Mini PCIe/mSATA Sharing

  2015/5/11 下午 03:20:51      Administrator      General   0 Comments
PCI, CFD, Cfast, Mini-Card are just some of the many communication and storage interfaces found in a modern day PC system. Subjected to different limitations and applications, each connector provided cilents options to integrate different devices to fulfill their needs. In particular, the Mini-Card connectors, initially used for Mini-PCIe modules, can be used for other types of hardware as well, in this case, the Mini-SATA (mSATA) storage devices.   
 
mSATA/PCIE; or Mini-PCIe socket (PCIe +USB), compatible with mSATA
 
This function has already been incorporated in many of AAEON’s products, it can be found described as:
mSATA/PCIE; or Mini-PCIe socket (PCIe +USB), compatible with mSATA
 
Early products go through BOM to achieve the purpose of supporting Mini-PCIe or mSATA. These products, when first assembled, supports only Mini-PCIe signals. Should the cilent specifically asks for mSATA compatibility, it can be done upon the completion of the machine’s assembly. However, reversing back to the former state can only be accomplished via the reworking of parts at a factory level. Though this method permits compatbility for both interfaces, it is done at the expense of flexibility at the cilent’s end.
       
With considerations being put to convenience and usability, a much more strip-down has been created for providing support to both types of signals. By performing the required configuration directly to the system’s BIOS (basic input/output), users simply needs to select their desired settings and connect the supported devices (mini-PCIe or mDATA) to begin using them immediately.
 
To implement this function, ICs and routing specific to high-speed signal conversion are adopted and created. Comparing the pin definitions of both Mini-PCIe and mSATA on a Mini-Card connector, two main differences are noted:


1. Designed input voltage
 
Mini-PCIe require +3.3Vaux of power to start up, meaning it is still drawing power even during hibernation (see p24 of table-1). This is due to the “awake” mechanism of Mini-PCIe.
 
mSATA require +3.3V to start up, and power can be cut-off during hibernation. As the result this source voltage of 3.3V must also be converted as the BIOS selects Mini-PCIe or mSATA.
   
 
Pin # mSATA Description Mini-PCIe
P23 +B Host Receiver Differential Signal Pair PERn0
P24 +3.3V 3.3V Source +3.3Vaux
P25 -B Host Receiver Differential Signal Pair PERp0
P26 GND Return Current Path GND
P27 GND Return Current Path GND
P28 1.5V 1.5V Source 1.5V
P29 GND Return Current Path GND
P30 Two Wire Interface Two Wire Interface Clock3 SMB_CLK
P31 -A Host Transmitter Differential Signal Pair PETn0
P32 Two Wire Interface Two Wire Interface Data3 SMB_DATA
P33 +A Host Transmitter Differential Signal Pair PETp0
P34 GND Return Current Path GND
P35 GND Return Current Path GND
P36 Reserved No Connect USB_D-
P37 GND Return Current Path GND
P38 Reserved No Connect USB_D+
P39 +3.3V 3.3V Source +3.3Vaux
P40 GND Return Current Path GND
P41 +3.3V 3.3V Source +3.3Vaux
P42 Reserved No Connect LED_WWAN#
P43 GND Return Current Path GND
P44 Reserved No Connect LED_WLAN#
 
                    Table-1 mSATA vs Mini-PCIe pin definition table
 
2. High-speed Signals Conversion
       
The conversions of Mini-PCIe and mSATA signals are done mainly in pin23, 25, 31, 33. For this the CTBL2042A of NXP is used. As shown in Figure 1, signals from the main chipset (PCIe-mSATA) go through CTBL02042A and are transferred to the Mini-Card connectors.

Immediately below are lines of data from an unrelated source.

Computed values

Compound, Space group, Case, Method, Remark, Result
"Si(100)-(2×1), with one H on each dimer atom", -, "reaction Si-H* + AlMe2Cl → Si-AlMeCl* + CH4 (ligand exchange on a hydrogen-ended surface), 1.18 nm² cell", HSE06-D3(BJ)//r2SCAN+rVV10 with a ωB97M-V cluster correction, not checked against measurements, "adsorption energy before reaction (negative if bound) -0.65 eV; reaction energy (from the separated reactants to the separated products) -0.61 eV; reaction energy (from the separated reactants to the adsorbed products, before desorption) -0.83 eV; desorption energy of the gaseous product 0.22 eV"
"bare, unpassivated NiSi(010) (space group No. 62, Pnma setting, b shortest)", -, "surface Ni atom (bonded to 4 Si, and to S of the adsorbate; 0.1 Å above the adsorbate-free surface's top heavy atom) beside intact adsorbed COS, surface coverage 0.89 nm⁻²", r2SCAN ΔSCF on r2SCAN+rVV10 geometries, "its lab check passed, but had no case like this; the thin slab distorts; the surface is metastable, as it has a lower form", core-level Ni 2p3/2 binding-energy shift (relative to the substrate's own line) -0.79 eV; initial-state part of the Ni 2p3/2 shift (relative to the substrate's own line) -0.78 eV; final-state (screening) part of the Ni 2p3/2 shift (relative to the substrate's own line) -0.01 eV
Hf3As2, Pnma, "r2SCAN-relaxed structure, b < c < a", HSE06 + Boltzmann transport with a constant mean free path, the same calculation in r2SCAN missed its lab check, apparent carrier density from the size of the mean Hall coefficient at 295 K 0.556 ×10²² cm⁻³; Hall mobility at 295 K per nm of mean free path 3.34 cm²/(V s)
Ca2MgPt2, Immm, -, r2SCAN + SOC, not checked against measurements, electron-phonon coupling constant λ 0.240; transport electron-phonon coupling constant λ_tr (along a) 0.229; transport electron-phonon coupling constant λ_tr (along b) 0.253; transport electron-phonon coupling constant λ_tr (along c) 0.208; logarithmic average phonon energy ω_log 12.5 meV
"thermal ALD of NiSi2 on Si-terminated NiSi2(111) from Ni(dmap)2, then SiH4, then H2", -, "doses: 10 Pa for 2 s then 100 Pa for 10 s then 100 Pa for 10 s, with 5 s purges, dmap: 1-dimethylamino-2-propoxide", a mean-field microkinetic model on rev-vdW-DF2 (worse than guessing on published processes), "this model missed its lab check; growth from the precursor alone may be false; the model has no sink for the precursor's carbon, so any that stays limits growth; saturation is unsure, as dense layers rebuild the surface; no growth of NiSi2, with solid SiO2 favoured; that may be false, as this functional puts deposition too far uphill", net Ni growth per cycle (100 °C) 0.00 atoms/nm²; net Si growth per cycle (100 °C) 0.00 atoms/nm²; net Ni growth per cycle (300 °C) 0.00 atoms/nm²; net Si growth per cycle (300 °C) 0.00 atoms/nm²; net Ni growth per cycle (400 °C) 0.029 atoms/nm²; net Si growth per cycle (400 °C) 0.059 atoms/nm²
"amorphous mixed oxide of indium, gallium and zinc in the atomic proportions 4:1:1", -, "In atom (with a share of the trapped electrons; neighbours O at 2.06, 2.20, 2.25 and 2.38 Å; nearest metal In at 2.92 Å; 1.62 Å from the defect) at an O vacancy holding one H (charge -1; as H on metal; the missing O was bonded to 3 In and 1 Ga; nearest metals In at 1.6 Å, In at 1.7 Å, In at 2.5 Å, In at 3.3 Å and In at 3.4 Å)", LAK on r2SCAN geometries, "such values missed their lab check, which had only other elements; a learned potential made the glass; it may ionize in a larger cell; metals trap two of the electrons, and in HSE06 such forms are almost never as stable as charge +1", quadrupole coupling C_Q of ¹¹⁵In -279 MHz; field-gradient asymmetry η 0.34
clean Si(001)-2×1 with one Ge atom just underneath the site, -, "reaction SiH4(g) → SiH3* + H* (dissociative adsorption) at the two atoms of one dimer (bare Si and bare Si), 2.36 nm² surface cell", transition-state theory on HSE06-D3(BJ)//r2SCAN+rVV10, r2SCAN+rVV10 missed its lab check on barriers, "log10 of the rate constant of crossing the barrier in s⁻¹ (from the adsorbed state, 800 °C) 10.8; log10 of the rate constant of crossing the barrier in s⁻¹ (from the adsorbed state, 1000 °C) 11.0"
hexagonal lanthanum oxide, -, "Mn dopant on a La site (Mn(La)), total magnetic moment 3 μB for q = +1 and 4 μB for q = 0, metastable configuration at q = +1", hybrid DFT (HSE06), one charge is never the lowest (negative U); may be a broken-symmetry spin state; such energies were too low in their lab check, vertical emission energy if radiative (electron capture at charge +1) 3.47 eV
the aqueous cleavage of the Si-N bond of Si(NHSiH3)(NH2)2-NH2 (a cluster model of silicon nitride) by F⁻, -, "3 further explicit waters, etchant at 1 mol/L, associative path", ωB97M-V/SMD//B3LYP-D4, this method missed its lab check, electronic energy of the product complex relative to the separated reactants -80.8 kJ/mol
low-density a-InGaZnO4 model with ρ = 5.24 g·cm⁻³, -, "O atom (bonded to 1 In, 1 Ga and 2 Zn; to 1 In, 1 Ga and 1 Zn without the defect; 2.00 Å from the defect) at an O vacancy (charge +2; the missing O was bonded to 1 In, 1 Ga and 1 Zn; nearest metals In at 1.8 Å, Zn at 2.1 Å, Ga at 2.5 Å, Zn at 2.8 Å and Zn at 3.1 Å)", LAK on r2SCAN geometries, "such values missed their lab check; a learned potential made the glass; includes a lasting rearrangement of the glass; the sign means little, as η is near 1", quadrupole coupling C_Q of ¹⁷O -3.30 MHz
bare Ru(0001) surface, -, "N atom (in C2H6N; bonded to 2 C, and to 2 Ru of the surface; one of 2 alike) of the adsorbed product of the step Ti(NMe2)3* → Ti(NMe2)2* + NMe2* (earlier: Ti(NMe2)4 dissociates at its bond to NMe2), surface coverage 0.99 nm⁻²", PBEsol ΔSCF on r2SCAN+rVV10 geometries, "its lab check passed, but had no case like this; the product may have lower forms", "core-level N 1s binding energy (from the Fermi level, calibrated to one measured line) 398.72 eV"
pristine Mo(110), -, "reaction Ru(EtCp)2 → Ru(EtCp)* + EtCp* (Ru(EtCp)2 = bis(ethylcyclopentadienyl)ruthenium) at a full inhibitor layer of butylphosphonic acid (bound by BuPO3H2 → PC4H10O3* + ½ H2; 5.9 per nm²), less one molecule per cell,, 1.54 nm² periodic slab, gas held at 10 Pa", transition-state theory on r2SCAN+rVV10, "not checked against measurements; a surface atom is drawn up, over an unknown barrier; from a constrained structure, not a true saddle; its electronic state is in doubt; the reference layer relaxed to a lower form; with estimated vibrations", log10 of the prefactor of the reaction from the adsorbed state in s⁻¹ (250 °C) 12.9; log10 of the rate constant of the reaction from the adsorbed state in s⁻¹ (250 °C) -72.8
dication [In(OH)(H2O)5]²⁺ in water, -, "octahedral, S = 0", ωB97M-V/SMD//B3LYP-D4 with no outer waters, -, HOMO energy -10.982 eV; LUMO energy (may be a diffuse state) -0.087 eV; continuum solvation energy -986.9 kJ/mol; dipole moment (about the center of mass) 8.15 D
In-Ga-O in the amorphous phase (In:Ga at. ratio 3:1), -, "In atom (bonded to 6 O; 3.84 Å from the defect) at interstitial H (charge +1; as a hydroxyl; nearest metals Ga at 2.4 Å, In at 2.5 Å, Ga at 2.5 Å, In at 2.6 Å and In at 3.3 Å)", DFT (r2SCAN), "such values missed their lab check, which had only other elements; a learned potential made the glass", quadrupole coupling C_Q of ¹¹⁵In 84 MHz; field-gradient asymmetry η 0.11
YRh2Si2, I4/mmm, "orientation-averaged, single crystal, diffuse surface scattering (p = 0)", PBEsol + a Boltzmann size-effect model, not checked against measurements; its bulk resistivity comes from a calculation that missed its lab check, square-wire resistivity at 295 K (5 nm wide) 53.6 μΩ cm; square-wire resistivity at 295 K (10 nm wide) 36.3 μΩ cm; square-wire resistivity at 295 K (20 nm wide) 27.4 μΩ cm; square-wire resistivity at 295 K (50 nm wide) 22.1 μΩ cm
the reaction cyclo[C(CHCH2)CHCHCHCH]* → cyclo[C(CHCH)CHCHCHCH]* + H* on Al-terminated RuAl(100), -, -, rev-vdW-DF2, this method missed its lab check, activation barrier from the adsorbed reactant 1.33 eV
wz-Al0.67Sc0.33N with a cation-site B concentration of 16.7%, -, "(0001)-oriented film at -2% biaxial strain, single Al24Sc16B8N48 special quasirandom structure", r2SCAN+rVV10, this method missed its lab check, optical permittivity perpendicular to c 5.31; optical permittivity along c 5.36
(101) face of alpha-cristobalite SiO2 carrying 4.9 hydroxyls per square nanometre as single silanols, -, "Si atom (in C3H9O3Si; bonded to O and 2 C, and to O of the surface) of the adsorbed product of the step O-SiMe3* + O3 → O-SiMe2(OOOMe)* (earlier: SiMe3(NMe2) binds at O-H and loses NMe2 as HNMe2), surface coverage 0.61 nm⁻²", r2SCAN+rVV10, the product may have lower forms, bond length Si-O 1.71 Å; bond length Si-C 1.84 Å; bond length Si-O (to the surface) 1.64 Å; height above the adsorbate-free surface's top heavy atom 1.3 Å
amorphous HfO2 on amorphous In3GaZn2O8, -, "O atom (bonded to 1 H at 0.97 Å, 2 Hf at 2.17 to 2.27 Å and 1 Zn at 2.22 Å; bonded to the added H; 1.2 Å into the amorphous HfO2 from the interface) at an O vacancy with added H (charge +1; 0.4 Å into the amorphous HfO2 from the interface) in a stack", PBEsol ΔSCF on HSE06 geometries, atoms' shifts narrowly missed their lab check; one small model of the interface; atoms move off their sites; the passivant doesn't stay bonded at the defect; includes this model's interface dipole, core-level O 1s binding-energy shift (relative to the mean line inside the amorphous In3GaZn2O8 without the defect) 1.14 eV; initial-state part of the O 1s shift (relative to the mean line inside the amorphous In3GaZn2O8 without the defect) 0.38 eV; final-state (screening) part of the O 1s shift (relative to the mean line inside the amorphous In3GaZn2O8 without the defect) 0.76 eV
cuprous oxide, Pn-3m, Zn dopant on a Cu site (Zn(Cu)), G₀W₀@r2SCAN + r2SCAN relaxation energies, "spin-orbit coupling matters here, and is left out; not converged with the cell's size; not checked against measurements", transition level above valence band (+1/0) 1.07 eV
α-alumina, R-3c, "C–H complex (C(Al)–H(i)), charge -1, spin 1/2, about C1 symmetry, nucleus: Al with 6 O at 1.84 to 2.13 Å, 3.08 Å from the atom with the most spin", DD-PBE0 on HSE06 geometries, this charge is never the stable one, quadrupole coupling eQVzz/h of ²⁷Al 5.23 MHz; net spin on the atom (in its Voronoi cell) 0.004 electrons
alpha-gallium oxide, R-3c, Cl in an interstitial position (Cl(i)), hybrid DFT (HSE06), -, "distance from the Cl atom to its nearest neighbour, O (charge +5) 1.50 Å; distance from the Cl atom to its nearest neighbour, O (charge +3) 1.76 Å; distance from the Cl atom to its nearest neighbour, Ga (charge +1) 2.21 Å"
gaseous AlO2⁺, -, "singlet, rearranged, cation of: aluminium dioxide", r2SCAN-D4//ωB97X-D3(BJ), a ground state's spin is unsure, electronic energy of the triplet relative to the singlet 0.21 eV
"HfO2 (polar orthorhombic, No. 29) doped with Al on 3.12% of cation sites and F on 1.56% of anion sites", -, "unstressed, one Hf31AlO63F SQS, +P to −P along the lowest unconstrained path located, 32 f.u. switched", DFT (LDA), not checked against measurements, switching barrier 61.0 meV per formula unit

                Figure-1 Mini-Card/mSATA sub-system block diagram

 
As shown in figure 2, signal management on the PCB will be optimised based on the recommendations of CTBL02042A
 

Tests will also be conducted on signals on the Mini-Card connectors, for instance, compatibility tests and eye diagram tests on PCIe and SATA signals. This is done not only to ensure that signals are within standards, but also to boost the compatibility of supported devices.
 
In addition to providing assurance to the general function of Mini-Card, the abovementioned designs may also offer clients much more flexibility while using these two interfaces.